Re: verbs = nouns?
From: | H. S. Teoh <hsteoh@...> |
Date: | Tuesday, January 9, 2001, 15:24 |
On Tue, Jan 09, 2001 at 11:02:21AM -0500, John Cowan wrote:
> On Tue, 9 Jan 2001, H. S. Teoh wrote:
>
> > Hmm. To me, hong2 and kuai4 are just plain & simple adjectives. To make
> > them into nouns, you'd have to compound them with something like tu4
> > (degree), eg. kuai4tu4 (degree of fastness, ie., speed). I'm not sure how
> > they may be used as verbs, except perhaps for something like "kuai4dian3"

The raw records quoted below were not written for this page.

Simulation summary

rev-vdW-DF2 gives an ordered monolayer of the thiol C6HF5S (R-SH → RS* + H*, R = pentafluorophenyl, H* on a surface anion) on bare (0001) surface of α-Al2O3 (3.41 molecules per nm², 2 per cell) (remark: this kind of calculation missed its lab check) a height of the monolayer's topmost atom above that of the uncoated surface, excluding hydrogen atoms of 6.5 Å.
ωB97M-V/C-PCM//B3LYP-D4 with no outer waters and a literature proton hydration energy predicts that the aqueous half-reaction [MoO2F4]²⁻ + e⁻ ⇌ [MoO2F4]³⁻ (remark: the same calculation in ωB97M-V/SMD missed its lab check) has an E° vs SHE of -1.30 V.
r²SCAN+rVV10 gives the reaction Si-O + HF → Si-F + H-O of one molecule with one Si-O bond in amorphous SiO2 of ordinary density, built by bond switching (at one 1.63 Å bond picked as typical, with the attacked Si bonded to 4 O, and the leaving O to 2 Si at an angle of 130° to the bond, at the transition state) (remark: the glass is a bond-switching model) an imaginary-mode wavenumber with the rest of the host held rigid of 421 cm-1, a d(Si–O) between the attacked and leaving atoms of 1.81 Å, a Si–F distance (attacked atom to the molecule's F) of 1.98 Å, a r(F_mol···H_transferred) of 1.09 Å and an O(leaving)–H(transferred) distance of 1.29 Å.
r²SCAN-D4//ωB97X-D3(BJ) gives the gas-phase ligand exchange Ti(N(CH3)2)4 + SiH2Cl2 → Ti(N(CH3)2)3Cl + SiH2ClN(CH3)2 (remark: not checked against measurements) a singlet TS enthalpy relative to isolated reactants (T = 298 K) of 3.4 kJ mol⁻¹.
DFT-PBEsol predicts that the (113) twin boundary in C54 TiSi2 (with a the shortest axis and c the longest) (remark: not checked against measurements) has a GB energy of 1.416 J m-2.
r²SCAN+rVV10 gives an inhibitor layer of CF3COOH (bound by CF3COOH → C2O2F3* + ½ H2) on bare Cu(111) (1.48 nm² cell) (remark: this method missed its lab check on layers' densities and losses) a saturation coverage, until sites run out or further molecules gain over 0.5 eV less than the first of 6.1 molecules per nm².
r²SCAN+rVV10 predicts that the reaction Si-O + H2S → Si-SH + H-O of one molecule with one Si-O bond in organosilicate glass (SiCOH) with two methyl groups to three Si (modelled as Si27C18O45H54) (at one 1.63 Å bond picked as typical, with the attacked Si bonded to 3 O and 1 C, and the leaving O to 2 Si at an angle of 148° to the bond) (remark: the glass is a bond-switching model; rough, as the saddle's unstable mode wasn't resolved) has a zero-point energy (ZPE) contribution to the transition state energy, referenced to the isolated molecule and the empty glass of 0.07 eV.
HSE06 on r²SCAN geometries predicts that a Ga atom (bonded to 5 O at 1.81 to 2.28 Å) in amorphous Ga2O3 (defect-free, quenched sample 3) (remark: such values missed their lab check; a learned potential made the glass) has a C_Q (e²qQ/h) of ⁷¹Ga of -28.6 MHz.
r²SCAN with semicore states gives a Zn atom (bonded to 4 O at 1.91 to 2.12 Å) in amorphous oxide with a metal composition of In:Ga:Zn = 4:2:3 (defect-free, quenched sample 5) (remark: such values missed their lab check; a learned potential made the glass) a zinc-67 quadrupolar coupling C_Q of 28.1 MHz.
r²SCAN+rVV10 gives the reaction H2(g) + C2H5* → H* + C2H6(g) (exchange with a surface group; the molecule's H atom bonds to the surface group's C atom, and the rest of the molecule stays on the surface) at a surface Ga atom on H/GaN(0001), with the reaction site excluded from the H coverage (H on three top atoms in four, a neighbouring Ga bears H, 1.05 nm² cell) (remark: not checked against measurements) an energy of adsorption before reaction, with negative values for bound states of -0.24 eV, an E(separated products) − E(separated reactants) of -0.07 eV, a reaction energy ΔE, separated reactants → adsorbed products (before desorption) of -0.53 eV and a desorption energy E_des (gaseous product) of 0.46 eV.
transition-state theory with Eckart tunneling on ωB97M-V//ωB97X-D3(BJ) gives the gas-phase silylation ZnCl2 + SiH2Cl2 → Zn(SiHCl2)Cl + HCl (remark: not checked against measurements) a decadic logarithm of the reaction rate constant in cm³ per molecule per second at 100 °C in the high-pressure limit of -37.5, a decadic logarithm of the reaction rate constant in cm³ per molecule per second at 200 °C in the high-pressure limit of -32.4, a decadic logarithm of the reaction rate constant in cm³ per molecule per second at 300 °C in the high-pressure limit of -29.0 and a decadic logarithm of the reaction rate constant in cm³ per molecule per second at 400 °C in the high-pressure limit of -26.5.
CCSD(T)//PBE0-D3(BJ) gives the gas-phase reaction iPr-dad → CH3CH(CH3)NCHCHNH + CH3CHCH2 (iPr-dad: 1,4-diisopropyl-1,4-diazabutadiene) (remark: not checked against measurements) a ΔrH(298 K) of 91.8 kJ mol⁻¹.
HSE06 on r²SCAN geometries predicts that an In atom (bonded to 5 O at 2.05 to 2.32 Å) in amorphous InGaZnO4 (cooled at 270 K/ps) (defect-free, quenched sample 6) (remark: such values missed their lab check, which had only other elements; a learned potential made the glass) has a ¹¹⁵In NQCC (C_Q) of -268 MHz.
DFT-r2SCAN predicts that a Ga atom (bonded to 4 O; 3.25 Å from the defect) at interstitial H (charge -1; as a hydroxyl; nearest metals Zn at 2.4 Å, Zn at 2.4 Å, Zn at 2.4 Å, Ga at 2.9 Å and Zn at 2.9 Å) in Ga-Zn-O in the amorphous phase (Ga:Zn at. ratio 1:5) (remark: not checked against measurements; a learned potential made the glass; metals trap two of the electrons, and in HSE06 such forms are almost never as stable as charge +1; without the cell's charged background, about 0.2 eV higher per unit of positive charge; with the core hole its sign may differ) has an initial-state gallium 1s core-electron binding energy minus its mean value in the film without defects of 0.11 eV and a Ga 1s binding energy shift in the initial-state approximation, relative to the same atom without the defect of 0.08 eV.
HSE06 ΔSCF predicts that a Zn atom (bonded to 4 O at 1.93 to 2.19 Å; 0.1 Å into the amorphous HfO2 from the interface) in a stack of HfO2 on InGaZnO4 (both amorphous) (remark: atoms' shifts narrowly missed their lab check; one small model of the interface; the band offset between the layers probably has the wrong sign) has a Zn 2p binding energy shift relative to the average inside the amorphous InGaZnO4 of -0.69 eV.
transition-state theory on rev-vdW-DF2//r²SCAN+rVV10 (no better than guessing on published processes) gives the initial uptake of bis(ethylcyclopentadienyl)ruthenium after the inhibitor aniline (100 Pa; a full layer wherever it stays) on bare Co(0001) versus methylated amorphous SiO2 (a model of SiOCH), with 2.8 Si-CH3 and 1.4 OH per nm² (precursor at 10 Pa) (remark: this method missed its lab check on sticking probabilities; first steps on ideal surfaces, not a film's selectivity; one patch of a glass that a learned potential made; the limits are for a further step that takes 1 s or no time; the slab may have a lower form; this approach missed its lab check on selectivity; uptake on Co(0001) may be too high; uptake on SiOCH is rough) a lower bound on log10(r_uptake on Co(0001) / r_uptake on SiOCH) at 150 °C of 12.8 and an upper limit of the common logarithm of the uptake rate on Co(0001) divided by that on SiOCH, 150 °C of 15.7.
scalar-relativistic r²SCAN gives an isolated neutral He–Rh atom pair (lowest electronic state found, relative to the separate atoms) (remark: not checked against measurements) an interaction energy at a separation of 2.2 Å of 0.190 eV, an interaction energy at a separation of 2.4 Å of 0.122 eV, an interaction energy at a separation of 2.6 Å of 0.080 eV and an interaction energy at a separation of 2.8 Å of 0.051 eV.
DFT-r2SCAN predicts that Al-terminated CsCl-type NiAl(100) under a thin melt-quenched Ta layer (layer of 26 atoms per nm², mean of 2 samples, 131 Å² surface cell) (remark: a learned potential made the layer) has an average Al–Ta bond length between deposited atoms and the substrate of 2.90 Å.
HSE06 (partly with r²SCAN force constants) + T-matrix and Boltzmann transport gives a substitutional yttrium impurity at the boron site (YB) in cubic BAs (F-43m, no. 216) (neutral, Y relaxed off the site, like an interstitial beside a vacancy, 1e20 defects/cm³) (remark: the same calculation in r2SCAN missed its lab check; from a small supercell, whose images affect the defect strongly) a suppression of the phonon thermal conductivity at room temperature of 94 % and an added lattice thermal resistivity Δ(1/κL) at room temperature of 9.6 m K/kW.
DD-r²SCAN gives a substitutional titanium impurity at the gallium site (TiGa) in GaAs (net spin 1 μB at charge 0 and 2 μB at charge -1) (remark: such barriers missed their lab check, and real ones can be far lower) a classical electron trapping barrier from configuration-coordinate potential energy curves, defect charge 0 before capture of 0.05 eV and an activation barrier for capture of an electron at charge 0, Marcus model of 0.05 eV.
PBEsol on r²SCAN geometries gives Ru impurity in cubic Ta (Im-3m, no. 229) (remark: the same calculation in r2SCAN missed its lab check on differences between solutes) an equilibrium activation enthalpy of vacancy-assisted diffusion, with its most stable site as the zero of energy of 4.90 eV.
HSE06 on r²SCAN+rVV10 geometries gives Sc+Nb co-substituted ZrO2 with the tetragonal P42/nmc structure (cation-site fractions: 12.5% Sc, 12.5% Nb) (stress-free, one quasi-random Zr24Sc4Nb4O64 cell) (remark: the same calculation in r2SCAN+rVV10 missed its lab check) a total energy relative to the ferroelectric orthorhombic phase (Pca21) of 24.9 meV per formula unit.
r²SCAN+rVV10 predicts that a gain peak (mostly the bend of CH bonded to two C and Hf) in the infrared difference spectrum (after less before, reacting groups only, field normal to the surface, 20 cm-1 line width) of the step N-H* + HfCp(NMe2)3 → N-Hf(C5H5)(NMe2)2* + HNMe2 on β-Si3N4(0001) with 6.0 NH2 and 6.0 NH per nm² (1.5 nm² cell) (remark: such values missed their lab check in r2SCAN+rVV10; the product may have lower forms) has a harmonic wavenumber of 1032 cm-1.
optB88-vdW on rev-vdW-DF2 geometries predicts that an ordered monolayer of the alkyne C6H10 (R-C≡CH → RCC* + ½ H2, R = butyl) on bare Ru(0001) substrate (3.97 molecules per nm², 1 per cell) (remark: not checked against measurements; noisy by about 0.05 eV) has a work function Φ of the uncoated substrate of 5.32 eV.
ωB97X-D3(BJ) predicts that the product complex of the gas-phase ligand exchange Ru(Me-amd)2(CO)2 + Si2H6 → RuH(Me-amd)(CO)2 + CH3NC(CH3)N(CH3)SiH2SiH3 (singlet; Me-amd: N,N'-dimethylacetamidinate) has an interatomic distance R(Ru-N) for the bond cleaved during the reaction of 3.94 Å, a Mayer bond index of the Ru-N bond that the reaction cleaves of 0.00, an interatomic distance R(Si-H) for the bond cleaved during the reaction of 4.14 Å, a Mayer bond index of the Si-H bond that the reaction cleaves of 0.00, a Ru–H distance (bond formed in the reaction) of 1.60 Å and a Mayer bond order for the ruthenium–hydrogen bond established in the course of the reaction of 0.88.
ωB97M-V/SMD//B3LYP-D4 gives the aqueous cleavage of the Si-Si bond of SiH2(OH)-Si(SiH3)2GeH3 (a cluster model of SiGe) by F⁻ (3 further explicit waters, etchant at 1 mol/L, associative path) (remark: this method missed its lab check) a ΔG‡ at 25 °C (maximum rise in G from the reactants or any prior minimum) of 33.5 kJ mol⁻¹, a per-bond log10 TST rate (rate in s⁻¹) for 1 M etchant at T = 25 °C of 6.9 and a log k2 (Eyring, per bond, k2 in M⁻¹ s⁻¹, 25 °C, infinite dilution) of 6.9.
DD-r²SCAN predicts that an arsenic–oxygen defect pair (As_Ge–O_i) in Ge (in its lowest form at each charge) has a lowest eigenvalue of the elastic dipole tensor in charge state +1, with the Fermi level at the VBM (positive for lattice expansion) of 3.1 eV, a middle eigenvalue of the elastic dipole tensor, charge state +1, EF at the valence band maximum (positive for lattice expansion) of 3.7 eV and a highest elastic dipole principal value for the defect with charge +1, Fermi level at the top of the valence band (expansion positive) of 14.9 eV.
PBEsol + Boltzmann transport with a constant mean free path gives hexagonal Li2ZnSi (P6_3/mmc, no. 194) (r2SCAN structure) (remark: not checked against measurements) a transverse ordinary magnetoresistance Δρ/ρ0 (three-axis mean, B × mean free path = 100 T·nm) of 2.1 %, a transverse ordinary magnetoresistance Δρ/ρ0 (three-axis mean, B × mean free path = 1000 T·nm) of 47 %, a longitudinal orbital magnetoresistance Δρ/ρ at Bℓ = 100 T nm, averaged over three axes of 0.20 % and a longitudinal orbital magnetoresistance Δρ/ρ at Bℓ = 1000 T nm, averaged over three axes of 3.3 %.
transition-state theory on optB88-vdW//r²SCAN+rVV10 predicts that the reaction O-H* + HfCl4 → O-HfCl3* + HCl at a full inhibitor layer of hexanethiol (bound by HexSH + OH* → C6H13S* + H2O; 4.2 per nm²) on a-HfO2 with a surface OH coverage of 6.7 per nm² (1.19 nm² cell, gas at 10 Pa) (remark: not checked against measurements; from a constrained structure, not a true saddle; one patch of a glass that a learned potential made; the true top may be higher; with estimated vibrations) has a decadic logarithm of the rate coefficient in s⁻¹ for reaction out of the adsorbed state at 250 °C of 2.6.
optB88-vdW//r²SCAN+rVV10 gives the reaction [C4H11O3P]* + Ru(tmm)(CO)3 → [C4H11O3P]Ru(tmm)(CO)2* + CO (Ru(tmm)(CO)3 = tricarbonyl(trimethylenemethane)ruthenium) at a full inhibitor layer of butylphosphonic acid (bound by BuPO3H2 + OH* → PC4H10O3* + H2O; 3.4 per nm²) on a-TiO2 with a surface OH coverage of 4.1 per nm² (1.46 nm² cell) (remark: not checked against measurements; one patch of a glass that a learned potential made) a ΔE_rxn (separated reactants → adsorbed products) of 0.38 eV.
PBEsol on r²SCAN+rVV10 geometries gives a freestanding (110)-oriented monoclinic ZrO2 (P21/c) thin film with a thickness of 8 cation layers (with 3 HCl taken up on each face per 39 Å² cell) (remark: not checked against measurements; sensitive to the arrangement of H) an absolute value of the vacuum-level discontinuity across the film of 0.00 eV.
DFT-PBEsol gives the antipolar Pbca phase of ZrO2 with 3.12% cation-site Ga and 1.56% anion-site F substitution (stress-free, one quasi-random Zr31GaO63F cell) (remark: not checked against measurements) a shortest lattice parameter of the pseudocubic cell of 5.017 Å, an intermediate pseudocubic lattice constant of 5.067 Å and a largest of the three pseudocubic cell lengths of 5.244 Å.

> > -- "hurry up!"; but I think of it as literally meaning "be more fast!" so
> > "kuai4" would still be an adjective.
>
> But what's the verb in that case?
An implicit imperative copula. AFAIK, Chinese does not require every
sentence to have a verb.
> Treating adjectives as a subclass of
> verbs (stative verbs) allows us to account for sentences like kuai4 dian3
> without having to posit a kind of sentence that doesn't contain a verb.
Is there any good reason to avoid this, though? I personally find the
notion of "kuai4" being verbal rather foreign -- when I say "kuai4 dian3"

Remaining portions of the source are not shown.